> **Document segment**:
########
6 files changed, 88 insertions, 46 deletions
diff --git a/src/corelib/codecs/qutfcodec.cpp b/src/corelib/codecs/qutfcodec.cpp
index 9111ac6379..c3d9dbbd31 100644
--- a/src/corelib/codecs/qutfcodec.cpp
+++ b/src/corelib/codecs/qutfcodec.cpp
@@ -43,24 +43,12 @@
 #include "qlist.h"
 #include "qendian.h"
 #include "qchar.h"
+#include <private/qunicodetables_p.h>
 
 QT_BEGIN_NAMESPACE
 
 enum { Endian = 0, Data = 1 };
 
-static inline bool isUnicodeNonCharacter(uint ucs4)
-{
-    // Unicode has a couple of "non-characters" that one can use internally,
-    // but are not allowed to be used for text interchange.
-    //
-    // Those are the last two entries each Unicode Plane (U+FFFE, U+FFFF,
-    // U+1FFFE, U+1FFFF, etc.) as well as the entries between U+FDD0 and
-    // U+FDEF (inclusive)
-
-    return (ucs4 & 0xfffe) == 0xfffe
-            || (ucs4 - 0xfdd0U) < 32;
-}
-
 QByteArray QUtf8::convertFromUnicode(const QChar *uc, int len, QTextCodec::ConverterState *state)
 {
     uchar replacement = '?';
@@ -120,7 +108,7 @@ QByteArray QUtf8::convertFromUnicode(const QChar *uc, int len, QTextCodec::Conve
                 *cursor++ = 0xc0 | ((uchar) (u >> 6));
             } else {
                 // is it one of the Unicode non-characters?
########
> **Task 1**:
Going by the comment inside isUnicodeNonCharacter in the diff, explain in one or two sentences what sets Unicode "non-characters" apart and which entries they are.
> **Task 2**:
Which header file does the diff add with a new #include line?

> **Collected data**:
########
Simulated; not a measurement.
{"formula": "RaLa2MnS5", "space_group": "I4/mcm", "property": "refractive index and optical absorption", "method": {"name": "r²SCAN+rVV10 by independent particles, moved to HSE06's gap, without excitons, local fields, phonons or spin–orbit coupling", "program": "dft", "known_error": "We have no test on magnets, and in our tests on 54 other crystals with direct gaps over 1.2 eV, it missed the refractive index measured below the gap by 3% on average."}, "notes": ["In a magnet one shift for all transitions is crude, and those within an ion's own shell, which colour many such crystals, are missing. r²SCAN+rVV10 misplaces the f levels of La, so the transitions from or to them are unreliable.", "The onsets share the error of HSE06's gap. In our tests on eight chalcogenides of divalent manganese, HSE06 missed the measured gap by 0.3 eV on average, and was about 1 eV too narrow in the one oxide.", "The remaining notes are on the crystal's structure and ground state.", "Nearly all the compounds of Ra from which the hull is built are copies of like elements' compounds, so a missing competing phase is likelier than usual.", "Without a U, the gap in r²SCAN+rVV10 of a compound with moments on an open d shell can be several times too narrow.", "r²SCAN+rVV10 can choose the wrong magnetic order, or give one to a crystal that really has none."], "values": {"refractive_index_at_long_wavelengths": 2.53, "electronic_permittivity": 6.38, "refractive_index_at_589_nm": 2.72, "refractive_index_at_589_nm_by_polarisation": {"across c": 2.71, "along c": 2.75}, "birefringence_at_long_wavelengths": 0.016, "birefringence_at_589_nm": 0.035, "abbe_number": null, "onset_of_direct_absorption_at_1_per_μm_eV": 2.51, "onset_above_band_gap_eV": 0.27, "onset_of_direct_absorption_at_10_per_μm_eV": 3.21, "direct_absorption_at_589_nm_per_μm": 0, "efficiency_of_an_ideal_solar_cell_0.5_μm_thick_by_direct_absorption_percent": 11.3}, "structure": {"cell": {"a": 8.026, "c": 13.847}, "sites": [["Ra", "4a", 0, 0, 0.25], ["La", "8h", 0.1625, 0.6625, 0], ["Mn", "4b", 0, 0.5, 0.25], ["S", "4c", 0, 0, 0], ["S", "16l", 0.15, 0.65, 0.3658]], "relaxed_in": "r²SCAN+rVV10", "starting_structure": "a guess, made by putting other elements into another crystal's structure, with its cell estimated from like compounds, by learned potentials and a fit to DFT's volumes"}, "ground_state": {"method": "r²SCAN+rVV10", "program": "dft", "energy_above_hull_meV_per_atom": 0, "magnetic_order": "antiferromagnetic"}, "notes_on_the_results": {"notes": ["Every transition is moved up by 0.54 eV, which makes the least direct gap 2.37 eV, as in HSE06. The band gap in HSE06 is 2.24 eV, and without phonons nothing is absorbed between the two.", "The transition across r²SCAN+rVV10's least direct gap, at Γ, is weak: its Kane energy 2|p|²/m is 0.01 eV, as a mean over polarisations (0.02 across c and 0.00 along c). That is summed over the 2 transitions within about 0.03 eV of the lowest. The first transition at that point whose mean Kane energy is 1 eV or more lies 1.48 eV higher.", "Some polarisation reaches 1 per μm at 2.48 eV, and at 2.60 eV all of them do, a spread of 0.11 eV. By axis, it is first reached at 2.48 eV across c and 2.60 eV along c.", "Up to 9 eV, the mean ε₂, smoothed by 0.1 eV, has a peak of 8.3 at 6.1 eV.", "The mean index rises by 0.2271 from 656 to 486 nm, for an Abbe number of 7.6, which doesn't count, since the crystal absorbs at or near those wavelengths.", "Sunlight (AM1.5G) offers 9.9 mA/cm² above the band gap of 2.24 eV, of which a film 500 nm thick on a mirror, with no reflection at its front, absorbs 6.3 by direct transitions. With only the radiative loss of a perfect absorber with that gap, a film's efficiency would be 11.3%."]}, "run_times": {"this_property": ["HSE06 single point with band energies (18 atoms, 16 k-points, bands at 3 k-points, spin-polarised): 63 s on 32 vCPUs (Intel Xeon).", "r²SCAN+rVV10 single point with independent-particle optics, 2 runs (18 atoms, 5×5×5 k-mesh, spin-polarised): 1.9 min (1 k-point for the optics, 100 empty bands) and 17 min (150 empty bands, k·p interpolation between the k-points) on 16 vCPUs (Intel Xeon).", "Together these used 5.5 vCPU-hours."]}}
########
> **Final answer 1**:
Unicode "non-characters" can be used internally but are not allowed to be used for text interchange. They are the last two entries of each Unicode Plane (U+FFFE, U+FFFF, U+1FFFE, U+1FFFF, etc.) and the entries from U+FDD0 to U+FDEF, inclusive.

> **Final answer 2**:
private/qunicodetables_p.h